Exercise goal =>
Reproduce the data below line by line, from its first line to the line with "dopant's or impurity's", both included, and nothing past that point.

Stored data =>
== Segment start ==

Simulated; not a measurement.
{"formula": "SiO2", "space_group": "P3_221", "property": "a dopant's or impurity's charge states, levels and formation energy", "of": {"defect": "Pt on Si's site"}, "series": ["Guests on Si's site in SiO2 (P3_221)", "Pt on Si's site in different crystals"], "results": {"r²SCAN": {"method": {"name": "r²SCAN supercell at one k-point, searched from several starting structures in PBEsol, corrected for its size, and set against HSE06's band edges, with the energies of the states that are stable or nearly so from a larger supercell of 162 atoms", "program": "VASP 6.6.1 for the supercells and the alignment of the band edges, and our DFT code for the host's permittivities, gap in HSE06 and competing phases, with our own scripts for the search, the relaxations and the size correction", "known_error": "As it's run here, against 33 measured levels of 4d and 5d metals on a site (21 in Si or Ge), this method was 0.18 eV off on average, or 14% of the gap (35% at worst), and mostly too high, where guessing mid-gap is 26% off. Any that it didn't find in the gap (5) count as at its edge. That passed our mark. The tests of the method as it's run here weren't blind: the calculation, and our rules for which values count, were refined after results on those cases had been seen, though nothing was fitted to them. Formation energies were checked only for 8 interstitial 3d metals in Si, and were 0.43 eV (16%) from measured ones on average, and mostly too low.", "formation_energies": "They are VASP's, all lowered by 0.18 eV, which is our DFT code's difference from it on single points at a charge of −1, each with its own elements. That is because VASP's PAW files here are lighter."}, "values": {"host_band_gap_in_HSE06_eV": 7.79, 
-1 -3]"}, "disorientation_deg": 35.4, "that_smallest_equivalent_rotation's_axis_from_the_boundary's_normal_deg": 18, "sigma": 27, "largest_strain_of_either_grain_in_the_plane_percent": 0.0, "r²SCAN_lattice_constants_A": [4.087, 4.087, 4.087]}, "doubts": ["The added resistance includes any change of the host's own form, which wasn't told apart from the guests' effect."], "guests_per_nm2": 3.76, "Sc_atoms_beyond_the_formula's_per_nm2": 5.0, "segregation_energy_eV": {"r²SCAN": -1.3, "PBEsol": -1.15, "RPBE": -1.1}, "resistance": {"r²SCAN": {"specific_resistance_fOhm_m2": 2.08, "conductance_per_fOhm_m2": 0.261, "perfect_crystal's_ballistic_conductance_per_fOhm_m2": {"lower grain": 0.577, "upper grain": 0.565}, "percent_of_channels_reflected": {"lower grain": 54.8, "upper grain": 53.8}, "percent_that_must_reflect_for_want_of_a_channel_at_the_same_wavevector_of_this_cell": {"lower grain": 6.0, "upper grain": 4.0}, "change_in_the_resistance_on_every_other_k_point_percent": 2.9}, "PBEsol": {"specific_resistance_fOhm_m2": 2.08, "conductance_per_fOhm_m2": 0.2618, "perfect_crystal's_ballistic_conductance_per_fOhm_m2": {"lower grain": 0.579, "upper grain": 0.568}, "percent_of_channels_reflected": {"lower grain": 54.8, "upper grain": 53.9}, "percent_that_must_reflect_for_want_of_a_channel_at_the_same_wavevector_of_this_cell": {"lower grain": 6.0, "upper grain": 4.0}, "change_in_the_resistance_on_every_other_k_point_percent": 3.0}, "LAK": {"specific_resistance_fOhm_m2": 2.08, "conductance_per_fOhm_m2": 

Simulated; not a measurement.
{"material": "Fm-3m NdTe(100) on Fm-3m ZrC(100)", "family": "joints between two conductors", "design": {"substrate": "ZrC", "film": "NdTe", "fit": 1}, "method": "One abrupt interface between two stoichiometric slabs in vacuum, at 0 K, with the film strained to the substrate. Indices are on the axes of each space group's standard setting. Each crystal was relaxed beforehand in r²SCAN+rVV10 in VASP. The learned potential PET-MAD ranked its faces and endings, and with D3 chose the arrangement, and but for magnetic metals and some other magnets set the film's thinning and inner displacements and each slab's far face, which DFT holds as they are. r²SCAN+rVV10 in our DFT code (PAW, 480 eV, dipole correction) relaxed up to 6 Å on each side of the interface, and the same atoms of each slab alone, for up to three pairs of endings. The values are those of the pair with the highest work of separation less the cost of its two cuts, which is the potential's less what the bare slabs gain in DFT.", "check_against_measurements": {"summary": "The works were compared with published values for 30 pairs. The 6 pairs of solid elements, whose values rest on estimated surface energies, were 0.27 J/m² off (root mean square), but the 24 of a metal on a carbide, nitride or boride, mostly measured as liquid drops and then raised by 28% (the median by which the solid metals' calculated surface energies exceed their liquids' measured surface tensions), were 1.3 J/m² too high on average, and their differences hardly beat predicting none (1.15 against 1.26 J/m²). The work functions of 41 faces, nearly all of elements, were 0.31 eV off, and 0.11 eV too low on average. Works between other compounds, and the distance, are unchecked. About a fifth of the library was added after this comparison: most of its magnets, ordered alloys and semimetals, every crystal of over 24 atoms, and those with Pr, Nd or a noble gas.", "properties": {"work of separation": {"bar": "missed, with an error in a change of 1.18 J/m², against a bar of 0.45 and 1.44 for predicting no change", "least_change_taken_as_resolved": "1.45 J/m²"}, "contact potential": {"bar": "missed, with an error in a change of 0.41 eV, against a bar of 0.30 and 0.82 for predicting no change", "least_change_taken_as_resolved": "0.45 eV"}}}, "warnings": ["The 4f electrons of Nd are held in the core, as for a trivalent atom, by pslibrary's PAW files with an added f projector that was set by agreement with VASP.", "Nothing tests how far the two crystals would react in time, or whether this interface could be grown. Other faces, endings or oxygen contents can give very different values."], "substrate": {"formula": "ZrC", "space_group": "Fm-3m", "lattice_lengths_A": [4.705, 4.705, 4.705], "face": "(100)", "cells_in_the_ending": 1, "outer_planes_before_relaxing": "ZrC, ZrC at 2.4 Å", "on_the_relaxed_bare_face": "each element's outermost atom lies at a depth of 0.0 Å for C and 0.1 Å for Zr", "bare_work_function_eV": 4.1}, "film": {"formula": "NdTe", "space_group": "Fm-3m", "lattice_lengths_A": [6.339, 6.339, 6.339], "face": "(100)", "cells_in_the_ending": 1, "outer_planes_before_relaxing": "NdTe, NdTe at 3.2 Å", "on_the_relaxed_bare_face": "each element's outermost atom lies at a depth of 0.0 Å for Te and 0.6 Å for Nd", "note": "The lattice lengths are the unstrained crystal's, and the bare levels the strained film's.", "bare_work_function_eV": 3.16}, "fit": "5 cells of NdTe(100) on 9 of ZrC(100), with [031] along [011], in 99.6 Å² and 130 atoms; the film is strained by −0.4% and −0.4% in the plane and +0.3% along its normal", "values": {"work_of_separation_J_per_m2": 1.08, "shortest_distance_across_A": 2.54, "contact_potential_eV": -0.93}, "standard_errors": {}, "definitions": {"work_of_separation_J_per_m2": "The energy to part the interface into two relaxed slabs, with the film still strained.", "shortest_distance_across_A": "The shortest distance between an atom of the substrate and one of the film.", "contact_potential_eV": "The film's work function less the substrate's, on the bare faces that join."}, "search": ["the learned potential PET-MAD, with D3's dispersion, relaxed 32 placings, and has a work of separation of 1.22 J/m² for this one", "ZrC ends, before relaxing and in one cell of its face, in ZrC, ZrC at 2.4 Å", "NdTe ends, before relaxing and in one cell of its face, in NdTe, NdTe at 3.2 Å", "the potential has no spin, and was given La in place of Nd"], "other_endings": [], "bonding": "shortest distance across 2.54 Å (Nd–C, the film's atom first); contacts within 1.17 times their covalent radii and 0.7 Å of both atoms' shortest: Nd–C 5.0 per nm² at 2.54–3.19 Å, Nd–Zr 4.0 per nm² at 2.94–3.38 Å, Te–Zr 4.0 per nm² at 3.28–3.58 Å", "structure": {"cell_A": [[9.982, 0.0, 0.0], [0.0, 9.982, 0.0], [0.0, 0.0, 35.84]], "symbols": "Zr C Zr C Zr C Zr C Zr C Zr C Zr C Zr C Zr C Zr C Zr C Zr C Zr C Zr C Zr C Zr C Zr C Zr C Zr C Zr C Zr C Zr C Zr C Zr C Zr C Zr C Zr C Zr C Zr C Zr C Zr C Zr C Zr C Zr C Zr C Zr C Zr C Zr C Zr C Zr C Zr C Zr C Zr C Zr C Zr C Nd Te Nd Te Nd Te Nd Te Nd Te Nd Te Nd Te Nd Te Nd Te Nd Te Nd Te Nd Te Nd Te Nd Te Nd Te Nd Te Nd Te Nd Te Nd Te Nd Te", "substrate_atoms": 90, "positions_from_the_learned_potential_A": [[9.98, 9.98, 6.7], [1.66, 1.66, 6.62], [1.66, 1.66, 8.99], [9.98, 9.98, 8.96], [0.0, 0.0, 11.31], [1.66, 1.66, 11.31], [1.65, 1.67, 13.63], [9.98, 0.0, 13.74], [0.04, 0.02, 16.03], [1.69, 1.71, 16.09], [9.98, 3.33, 6.7], [1.66, 4.99, 6.62], [1.66, 4.99, 8.99], [9.98, 3.33, 8.96], [0.0, 3.33, 11.31], [1.66, 4.99, 11.31], [1.69, 4.97, 13.64], [9.97, 3.31, 13.67], [9.93, 3.33, 15.84], [1.63, 4.91, 16.11], [9.98, 6.65, 6.7], [1.66, 8.31, 6.62], [1.66, 8.32, 8.99], [9.98, 6.65, 8.96], [0.0, 6.65, 11.31], [1.66, 8.32, 11.31], [1.65, 8.32, 13.63], [0.02, 6.65, 13.68], [0.02, 6.6, 15.84], [1.68, 8.36, 16.12], [3.32, 9.98, 6.7], [4.99, 1.66, 6.62], [4.99, 1.66, 8.99], [3.32, 9.98, 8.96], [3.33, 0.0, 11.31], [4.99, 1.66, 11.31], [5.01, 1.67, 13.61], [3.32, 0.0, 13.63], [3.34, 0.03, 15.74], [5.03, 1.62, 15.99], [3.32, 3.33, 6.7], [4.99, 4.99, 6.62], [4.99, 4.99, 8.99], [3.32, 3.33, 8.96], [3.33, 3.33, 11.31], [4.99, 4.99, 11.31], [4.98, 5.0, 13.63], [3.34, 3.33, 13.71], [3.36, 3.29, 15.93], [5.03, 5.02, 16.26], [3.32, 6.65, 6.7], [4.99, 8.31, 6.62], [4.99, 8.32, 8.99], [3.32, 6.65, 8.96], [3.33, 6.65, 11.31], [4.99, 8.32, 11.31], [4.99, 8.3, 13.63], [3.32, 6.64, 13.73], [3.3, 6.67, 15.98], [4.92, 8.33, 16.04], [6.65, 9.98, 6.7], [8.32, 1.66, 6.62], [8.32, 1.66, 8.99], [6.65, 9.98, 8.96], [6.65, 0.0, 11.31], [8.32, 1.66, 11.31], [8.31, 1.64, 13.64], [6.67, 9.96, 13.71], [6.61, 9.95, 15.92], [8.26, 1.69, 16.22], [6.65, 3.33, 6.7], [8.32, 4.99, 6.62], [8.32, 4.99, 8.99], [6.65, 3.33, 8.96], [6.65, 3.33, 11.31], [8.32, 4.99, 11.31], [8.31, 5.0, 13.6], [6.65, 3.33, 13.68], [6.66, 3.35, 15.87], [8.32, 5.02, 15.92], [6.65, 6.65, 6.7], [8.32, 8.31, 6.62], [8.32, 8.32, 8.99], [6.65, 6.65, 8.96], [6.65, 6.65, 11.31], [8.32, 8.32, 11.31], [8.34, 8.34, 13.65], [6.65, 6.66, 13.69], [6.7, 6.67, 15.89], [8.37, 8.27, 16.19], [2.31, 6.57, 28.75], [3.31, 9.56, 29.22], [3.31, 9.56, 25.85], [2.31, 6.56, 25.65], [2.32, 6.56, 22.56], [3.31, 9.55, 22.37], [3.3, 9.44, 18.61], [2.31, 6.57, 19.37], [4.31, 2.58, 28.75], [5.31, 5.57, 29.22], [5.31, 5.56, 25.85], [4.31, 2.57, 25.65], [4.31, 2.56, 22.55], [5.31, 5.56, 22.41], [5.29, 5.44, 18.77], [4.28, 2.5, 19.36], [8.3, 4.57, 28.75], [9.3, 7.57, 29.22], [9.3, 7.56, 25.85], [8.3, 4.56, 25.65], [8.31, 4.56, 22.58], [9.3, 7.56, 22.39], [9.14, 7.65, 18.71], [8.34, 4.59, 19.44], [0.32, 0.58, 28.75], [1.32, 3.57, 29.22], [1.31, 3.57, 25.85], [0.31, 0.57, 25.65], [0.32, 0.56, 22.55], [1.32, 3.56, 22.39], [1.36, 3.64, 18.69], [0.38, 0.55, 19.35], [6.31, 8.57, 28.75], [7.3, 1.58, 29.22], [7.3, 1.57, 25.85], [6.3, 8.56, 25.65], [6.31, 8.56, 22.56], [7.31, 1.57, 22.4], [7.45, 1.63, 18.73], [6.25, 8.6, 19.38]], "relaxed_positions_A": [[9.98, 9.98, 6.7], [1.66, 1.66, 6.62], [1.66, 1.66, 8.99], [9.98, 9.98, 8.96], [0.0, 0.0, 11.31], [1.66, 1.66, 11.31], [1.64, 1.67, 13.64], [9.97, 0.0, 13.74], [0.03, 0.02, 16.04], [1.68, 1.7, 16.08], [9.98, 3.33, 6.7], [1.66, 4.99, 6.62], [1.66, 4.99, 8.99], [9.98, 3.33, 8.96], [0.0, 3.33, 11.31], [1.66, 4.99, 11.31], [1.69, 4.98, 13.65], [9.97, 3.31, 13.69], [9.93, 3.33, 15.88], [1.63, 4.91, 16.11], [9.98, 6.65, 6.7], [1.66, 8.31, 6.62], [1.66, 8.32, 8.99], [9.98, 6.65, 8.96], [0.0, 6.65, 11.31], [1.66, 8.32, 11.31], [1.65, 8.32, 13.64], [0.02, 6.66, 13.7], [0.03, 6.6, 15.87], [1.7, 8.36, 16.08], [3.32, 9.98, 6.7], [4.99, 1.66, 6.62], [4.99, 1.66, 8.99], [3.32, 9.98, 8.96], [3.33, 0.0, 11.31], [4.99, 1.66, 11.31], [5.0, 1.68, 13.63], [3.32, 0.01, 13.64], [3.33, 0.02, 15.77], [5.01, 1.62, 15.96], [3.32, 3.33, 6.7], [4.99, 4.99, 6.62], [4.99, 4.99, 8.99], [3.32, 3.33, 8.96], [3.33, 3.33, 11.31], [4.99, 4.99, 11.31], [4.98, 5.0, 13.63], [3.34, 3.34, 13.71], [3.36, 3.29, 15.96], [5.03, 5.02, 16.24], [3.32, 6.65, 6.7], [4.99, 8.31, 6.62], [4.99, 8.32, 8.99], [3.32, 6.65, 8.96], [3.33, 6.65, 11.31], [4.99, 8.32, 11.31], [5.0, 8.3, 13.64], [3.33, 6.64, 13.73], [3.31, 6.67, 15.99], [4.93, 8.34, 16.02], [6.65, 9.98, 6.7], [8.32, 1.66, 6.62], [8.32, 1.66, 8.99], [6.65, 9.98, 8.96], [6.65, 0.0, 11.31], [8.32, 1.66, 11.31], [8.31, 1.64, 13.64], [6.67, 9.97, 13.71], [6.61, 9.95, 15.95], [8.25, 1.68, 16.21], [6.65, 3.33, 6.7], [8.32, 4.99, 6.62], [8.32, 4.99, 8.99], [6.65, 3.33, 8.96], [6.65, 3.33, 11.31], [8.32, 4.99, 11.31], [8.31, 4.99, 13.62], [6.64, 3.33, 13.7], [6.65, 3.36, 15.91], [8.32, 5.01, 15.89], [6.65, 6.65, 6.7], [8.32, 8.31, 6.62], [8.32, 8.32, 8.99], [6.65, 6.65, 8.96], [6.65, 6.65, 11.31], [8.32, 8.32, 11.31], [8.33, 8.33, 13.65], [6.65, 6.67, 13.71], [6.7, 6.66, 15.92], [8.38, 8.26, 16.2], [2.31, 6.57, 28.54], [3.31, 9.56, 29.0], [3.31, 9.56, 25.63], [2.31, 6.56, 25.44], [2.32, 6.56, 22.36], [3.3, 9.56, 22.26], [3.26, 9.43, 18.65], [2.25, 6.59, 19.21], [4.31, 2.58, 28.54], [5.3, 5.57, 29.0], [5.3, 5.56, 25.63], [4.3, 2.57, 25.44], [4.29, 2.6, 22.35], [5.3, 5.57, 22.3], [5.22, 5.38, 18.75], [4.31, 2.45, 19.22], [8.3, 4.57, 28.54], [9.3, 7.57, 29.0], [9.29, 7.56, 25.63], [8.29, 4.57, 25.44], [8.29, 4.55, 22.33], [9.3, 7.55, 22.29], [9.05, 7.75, 18.7], [8.33, 4.63, 19.19], [0.31, 0.58, 28.54], [1.31, 3.57, 29.0], [1.31, 3.57, 25.63], [0.31, 0.57, 25.44], [0.29, 0.56, 22.39], [1.3, 3.56, 22.27], [1.4, 3.64, 18.71], [0.39, 0.59, 19.25], [6.3, 8.57, 28.54], [7.3, 1.58, 29.0], [7.3, 1.57, 25.63], [6.3, 8.56, 25.44], [6.31, 8.56, 22.36], [7.28, 1.57, 22.29], [7.5, 1.65, 18.7], [6.19, 8.6, 19.24]], "largest_force_eV_per_A": 0.035}, "run_times": ["structure search with the learned potential PET-MAD and D3 (130 atoms): 112 s on 16 vCPUs (Intel Xeon).", "r²SCAN+rVV10 relaxation of a slab in our DFT code, 3 runs (40 to 130 atoms): 59 to 304 s each on 16 vCPUs (Intel Xeon).", "r²SCAN+rVV10 single point of a slab in our DFT code, 3 runs (40 to 130 atoms): 31 to 317 s each on 16 vCPUs (Intel Xeon)."]}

== Segment end ==

Output for this exercise =>
Simulated; not a measurement.
{"formula": "SiO2", "space_group": "P3_221", "property": "a dopant's or impurity's charge states, levels and formation energy", "of": {"defect": "Pt on Si's site"}, "series": ["Guests on Si's site in SiO2 (P3_221)", "Pt on Si's site in different crystals"], "results": {"r²SCAN": {"method": {"name": "r²SCAN supercell at one k-point, searched from several starting structures in PBEsol, corrected for its size, and set against HSE06's band edges, with the energies of the states that are stable or nearly so from a larger supercell of 162 atoms", "program": "VASP 6.6.1 for the supercells and the alignment of the band edges, and our DFT code for the host's permittivities, gap in HSE06 and competing phases, with our own scripts for the search, the relaxations and the size correction", "known_error": "As it's run here, against 33 measured levels of 4d and 5d metals on a site (21 in Si or Ge), this method was 0.18 eV off on average, or 14% of the gap (35% at worst), and mostly too high, where guessing mid-gap is 26% off. Any that it didn't find in the gap (5) count as at its edge. That passed our mark. The tests of the method as it's run here weren't blind: the calculation, and our rules for which values count, were refined after results on those cases had been seen, though nothing was fitted to them. Formation energies were checked only for 8 interstitial 3d metals in Si, and were 0.43 eV (16%) from measured ones on average, and mostly too low.", "formation_energies": "They are VASP's, all lowered by 0.18 eV, which is our DFT code's difference from it on single points at a charge of −1, each with its own elements. That is because VASP's PAW files here are lighter."}, "values": {"host_band_gap_in_HSE06_eV": 7.79, 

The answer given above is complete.